Anything noteworthy from prometheus itself?
kubectl -n cos logs prometheus-0 -c prometheus
@sed-i We've currently stopped deploying cos proxy so prometheus isn't hitting this issue. Could it be that cos-proxy was writing enough data in a single go that it caused prometheus to hit oom?
(Technically, cos-proxy doesn't send metrics; cos-proxy sends scrape job specs over relation data to prometheus, and prometheus does the scraping.) It's possible that there are a lot of metrics to scrape, but I somehow doubt you hit that in a testing env.
It is much more likely that loki gets overloaded. When both prom and loki consume much resources, I've seen the oomkill algo selecting prometheus over loki.

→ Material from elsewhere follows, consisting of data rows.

DFT results

[Stillinger-Weber (force field)] Cd2Zn6S5Se3 (space group P3m1) (remark: without LO-TO splitting): ω_max(Γ) = 454 cm^-1
[rigid-ion Morse (force field)] tetragonal SrTiO₃, -1.5% uniaxial strain along [001] (remark: doubtful): V/N = 12.0 Å³/atom; vs experimental value: unstrained SrTiO3 (I4/mcm): volume 11.84 Å³/atom (diffraction)
[revPBE] ZrP₂S₆ (space group #43): hole effective mass (harmonic mean over directions) = 1.804 m_0
[PET-OMAD-S (machine-learned potential)] ordered Hf₀.₅Zr₀.₅Se₀.₇₅S₁.₂₅, 2D form, +3% biaxial strain in its plane: elastic strain energy = 16.58 meV atom⁻¹, mean normal membrane stress (tension positive) = 2.180 N/m
[PET-OMAD-S (machine-learned potential)] BaSrTi2O6 (space group P4/mmm) (remark: doubtful: the cells may differ in a second way, such as a distortion that only some of them made, so their differences needn't come from the stated change): V/N = 12.2 Å³/atom
[HSEsol] HfSe₂, 2D form: calculated minimum direct energy gap = 2.230 eV
[PW91] ordered Ta₀.₅Nb₀.₅O₂ (space group #65): density of states within about 0.2 eV of the Fermi energy = 0.489 states/eV per atom
[PET-OMat-S (machine-learned potential)] ordered Ge₀.₅Si₀.₅O₂ (space group #113), -2.4% biaxial strain in the (100) plane: V/N = 8.6 Å³/atom
[DFT-PBE] GaAl2PAs2 (space group I-4m2), +2% biaxial strain in the (001) plane (remark: doubtful): mean high-frequency relative permittivity = 10.56, directionally averaged long-wavelength refractive index = 3.249
[rev-vdW-DF2] CdFeO₂ (space group #123): compression modulus = 128 GPa
[SevenNet-l3i5 (machine-learned potential)] Ta₂NbN₃ (space group #155): stiffness matrix element C44 = 184.8 GPa, Poisson's ratio (Hill) = 0.258, longitudinal wave velocity of the polycrystalline aggregate = 6.885 km/s, polycrystalline transverse sound velocity = 3.931 km/s, Debye temperature derived from elastic moduli = 584.8 K
[rigid-ion Morse (force field)] MgZn5O6 (space group P-4m2), -1.5% uniaxial strain along [100]: V/N = 11.7 Å³/atom
[DFT-PBEsol] Ba3AlAs3 (space group Cmce), +4.5% biaxial strain in the (001) plane, other dimensions held (remark: doubtful): elastic strain energy = 33.68 meV atom⁻¹
[DFT-PBEsol] ZrTa₄W₃C₈ (space group #160), -2.4% biaxial strain in the (0001) plane, other dimensions held: calculated band gap E_g = 0.00 eV
[DFT (LDA)] ordered SnGeTe₂.₂₅S₀.₇₅ (space group #1), -1.5% uniaxial strain along [100] (remark: doubtful: the gap is so narrow that the bands may be inverted): hole effective mass (harmonic mean over directions) = 0.643 m_0
[PET-OMAD-S (machine-learned potential)] Sr₂SnTiO₆ (space group #123), at 3 GPa: V/N = 12.4 Å³/atom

From the jenkins logs you shared I couldn't spot the bundle yamls that are related to the cos charms. Would you be able to link them here?
Thank you for explaining. The bundle file for openstack
Have you seen this error recently?
it has not
Bug Description
After Solutions QA successfully deploys the cos layer, we deploy another layer such as kubernetes or openstack. When cos-proxy is relating to prometheus. prometheus seems to go into an error state. Often juju status says 'installing agent' and the unit has message ' crash loop backoff: back-off 5m0s restarting failed container=prometheus pod=prometheus-0_cos'
some failed runs: https://solutions.qa.canonical.com/testruns/80f369b2-cf62-4eea-9aa8-79d6ce619ab7 https://solutions.qa.canonical.com/testruns/b2d5136c-032b-444e-bc63-38676f812450 https://solutions.qa.canonical.com/testruns/123275ec-4ee3-48b3-869d-3a6021611897
logs: https://oil-jenkins.canonical.com/artifacts/80f369b2-cf62-4eea-9aa8-79d6ce619ab7/index.html https://oil-jenkins.canonical.com/artifacts/b2d5136c-032b-444e-bc63-38676f812450/index.html https://oil-jenkins.canonical.com/artifacts/123275ec-4ee3-48b3-869d-3a6021611897/index.html
To Reproduce
On top of MAAS we bootsrtap a juju controller, we deploy microk8s v.1.29 and the COS on latest/stable and then either an openstack layer or kubernetes maas layer.
Environment
Both of these runs were on kvms
Relevant log output
Additional context
The main bug is prometheus falling back into a state of installing agent after it's already been set up. I'll keep adding testruns that I come across that have this error.